DESCRIPTION OF THE TASK
Transcribe the entries below exactly.

DATA PROVIDED
HSE06 gives BaCdAg2Zn [No. 22] a DOS near EF (about ±0.2 eV) of 0.433 states/eV per atom.
PET-MAD-S 1.6 (machine-learned potential) gives In5N2AsSb2 [No. 8] a lowest Γ-point phonon frequency excluding acoustic modes (imaginary reported as negative) of 44.51 1/cm.
HSE12 predicts that Ti2GeO [No. 160] has a mean atomic volume of 12.5 Å³/atom.
HSE06+D3(BJ) predicts that ZrSe2I2 [No. 12] has a calculated Eg of 1.74 eV.
PBEsol predicts that ScZnAg2 [No. 99] has a bulk resistivity × MFP, directional mean of 11.38 10⁻¹⁶ Ω m², a bulk resistivity × MFP, basal plane of 11.36 10⁻¹⁶ Ω m², a ρλ figure of merit for c-axis transport of 11.41 10⁻¹⁶ Ω m² and a VRH Poisson's ratio of 0.358.
LDA (VWN) predicts that CaAg5Mg [No. 119] has a DOS near EF (about ±0.2 eV) of 0.395 states/eV per atom.
PBEsol gives ZrGaAl2 [I4/mmm] (at 5 GPa) a DOS near EF (about ±0.2 eV) of 0.304 states/eV per atom and a Fermi velocity averaged over the Fermi surface of 6.701 10⁵ m/s.
MACE-MPA-0+D3(BJ) (machine-learned potential) predicts that AgAlSnS4 [No. 82] has a bulk elastic modulus of 37 GPa.
LDA predicts that Al2GeSe [No. 122] (+1% biaxial strain parallel to (001)) has a mean atomic volume of 23.4 Å³/atom.
PBEsol predicts that TaAg2Ga3 [No. 99] (constrained to the TaAg2Al3 lattice) has a lowest Γ-point phonon frequency excluding acoustic modes (imaginary reported as negative) of 24.16 1/cm.
r2SCAN predicts that MgZnSSe [Pmm2] (-1% biaxial strain in the (001) plane) has a lattice parameter a of 3.942 Å, a lattice parameter b of 3.976 Å, a unit cell dimension c of 5.747 Å, a calculated density of 3.700 g/cm³, an average distance from each atom to its closest neighbor of 2.405 Å and a minimum distance from Zn to its nearest neighbors of 2.367 Å.
r2SCAN gives argutite (GeO2) a calculated Eg of 2.51 eV. When it is measured, the band gap is 4.6 eV (rutile, single crystal, spectroscopic ellipsometry).
r2SCAN+D4 gives Cs2LaBiS4 [No. 10] a directionally averaged hole effective mass (harmonic mean) of 0.619 m_0.
HSE06 gives CuAuSn [No. 131] a calculated Eg of 0.00 eV.
HSE12s gives WPO4 [No. 38] a calculated Eg of 0.00 eV.
r2SCAN+D3(BJ) predicts that HgCd2ZnTe4 [No. 82] (remark: doubtful: it includes the strain energy of another functional's geometry) has a ΔEf of -0.43 eV per atom.
HSE06 predicts that SrMg2Pb2 [No. 139] has a calculated Eg of 0.00 eV.
r2SCAN predicts that GaZn2Ge [No. 160] has a calculated density of 6.328 g/cm³, a lattice parameter a of 4.023 Å, a unit cell dimension c of 15.34 Å and a mean bond length between the Zn site and its 7 nearest neighbours of 2.645 Å.
HSE06 gives Ge3Si2C3 [No. 42] a calculated Eg^dir of 1.100 eV.
PBEsol predicts that TiRuAl2 [No. 216] (remark: without LO-TO splitting) has an ω_max(Γ) of 381 1/cm.
PET-OMat-S (machine-learned potential) gives Pt3Au6Zn2Hg [Cmm2] a polycrystalline shear modulus in the Voigt-Reuss-Hill approximation of 21.74 GPa, a VRH Young's modulus of 61.89 GPa, a highest zone-center phonon frequency of the computed cell of 167.7 1/cm, an excess enthalpy over a mechanical mixture of P4mm PtAu2Zn and P4mm PtAu2Hg of 18.04 meV/atom, a VRH Poisson's ratio of 0.424 and a polycrystalline longitudinal sound velocity of 3.101 km s⁻¹.
HSE06+D3 gives GeH3Cl [No. 36] (under 4 GPa pressure) a lattice parameter a of 6.496 Å, a lattice parameter b of 5.131 Å, a unit cell dimension c of 7.745 Å, a calculated density of 2.859 g/cm³, an average distance from each atom to its closest neighbor of 1.646 Å and a mean bond length between the Ge site and its 3 nearest neighbours of 1.505 Å.
PBEsol predicts that Na4Cl3Br [Pm-3m] has a highest zone-center phonon frequency of the computed cell of 196.5 1/cm.
r2SCAN+D4 gives Rb4OSe [P4/mmm] a calculated Eg of 1.37 eV.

OUTPUT
HSE06 gives BaCdAg2Zn [No. 22] a DOS near EF (about ±0.2 eV) of 0.433 states/eV per atom.
PET-MAD-S 1.6 (machine-learned potential) gives In5N2AsSb2 [No. 8] a lowest Γ-point phonon frequency excluding acoustic modes (imaginary reported as negative) of 44.51 1/cm.
HSE12 predicts that Ti2GeO [No. 160] has a mean atomic volume of 12.5 Å³/atom.
HSE06+D3(BJ) predicts that ZrSe2I2 [No. 12] has a calculated Eg of 1.74 eV.
PBEsol predicts that ScZnAg2 [No. 99] has a bulk resistivity × MFP, directional mean of 11.38 10⁻¹⁶ Ω m², a bulk resistivity × MFP, basal plane of 11.36 10⁻¹⁶ Ω m², a ρλ figure of merit for c-axis transport of 11.41 10⁻¹⁶ Ω m² and a VRH Poisson's ratio of 0.358.
LDA (VWN) predicts that CaAg5Mg [No. 119] has a DOS near EF (about ±0.2 eV) of 0.395 states/eV per atom.
PBEsol gives ZrGaAl2 [I4/mmm] (at 5 GPa) a DOS near EF (about ±0.2 eV) of 0.304 states/eV per atom and a Fermi velocity averaged over the Fermi surface of 6.701 10⁵ m/s.
MACE-MPA-0+D3(BJ) (machine-learned potential) predicts that AgAlSnS4 [No. 82] has a bulk elastic modulus of 37 GPa.
LDA predicts that Al2GeSe [No. 122] (+1% biaxial strain parallel to (001)) has a mean atomic volume of 23.4 Å³/atom.
PBEsol predicts that TaAg2Ga3 [No. 99] (constrained to the TaAg2Al3 lattice) has a lowest Γ-point phonon frequency excluding acoustic modes (imaginary reported as negative) of 24.16 1/cm.
r2SCAN predicts that MgZnSSe [Pmm2] (-1% biaxial strain in the (001) plane) has a lattice parameter a of 3.942 Å, a lattice parameter b of 3.976 Å, a unit cell dimension c of 5.747 Å, a calculated density of 3.700 g/cm³, an average distance from each atom to its closest neighbor of 2.405 Å and a minimum distance from Zn to its nearest neighbors of 2.367 Å.
r2SCAN gives argutite (GeO2) a calculated Eg of 2.51 eV. When it is measured, the band gap is 4.6 eV (rutile, single crystal, spectroscopic ellipsometry).
r2SCAN+D4 gives Cs2LaBiS4 [No. 10] a directionally averaged hole effective mass (harmonic mean) of 0.619 m_0.
HSE06 gives CuAuSn [No. 131] a calculated Eg of 0.00 eV.
HSE12s gives WPO4 [No. 38] a calculated Eg of 0.00 eV.
r2SCAN+D3(BJ) predicts that HgCd2ZnTe4 [No. 82] (remark: doubtful: it includes the strain energy of another functional's geometry) has a ΔEf of -0.43 eV per atom.
HSE06 predicts that SrMg2Pb2 [No. 139] has a calculated Eg of 0.00 eV.
r2SCAN predicts that GaZn2Ge [No. 160] has a calculated density of 6.328 g/cm³, a lattice parameter a of 4.023 Å, a unit cell dimension c of 15.34 Å and a mean bond length between the Zn site and its 7 nearest neighbours of 2.645 Å.
HSE06 gives Ge3Si2C3 [No. 42] a calculated Eg^dir of 1.100 eV.
PBEsol predicts that TiRuAl2 [No. 216] (remark: without LO-TO splitting) has an ω_max(Γ) of 381 1/cm.
PET-OMat-S (machine-learned potential) gives Pt3Au6Zn2Hg [Cmm2] a polycrystalline shear modulus in the Voigt-Reuss-Hill approximation of 21.74 GPa, a VRH Young's modulus of 61.89 GPa, a highest zone-center phonon frequency of the computed cell of 167.7 1/cm, an excess enthalpy over a mechanical mixture of P4mm PtAu2Zn and P4mm PtAu2Hg of 18.04 meV/atom, a VRH Poisson's ratio of 0.424 and a polycrystalline longitudinal sound velocity of 3.101 km s⁻¹.
HSE06+D3 gives GeH3Cl [No. 36] (under 4 GPa pressure) a lattice parameter a of 6.496 Å, a lattice parameter b of 5.131 Å, a unit cell dimension c of 7.745 Å, a calculated density of 2.859 g/cm³, an average distance from each atom to its closest neighbor of 1.646 Å and a mean bond length between the Ge site and its 3 nearest neighbours of 1.505 Å.
PBEsol predicts that Na4Cl3Br [Pm-3m] has a highest zone-center phonon frequency of the computed cell of 196.5 1/cm.
r2SCAN+D4 gives Rb4OSe [P4/mmm] a calculated Eg of 1.37 eV.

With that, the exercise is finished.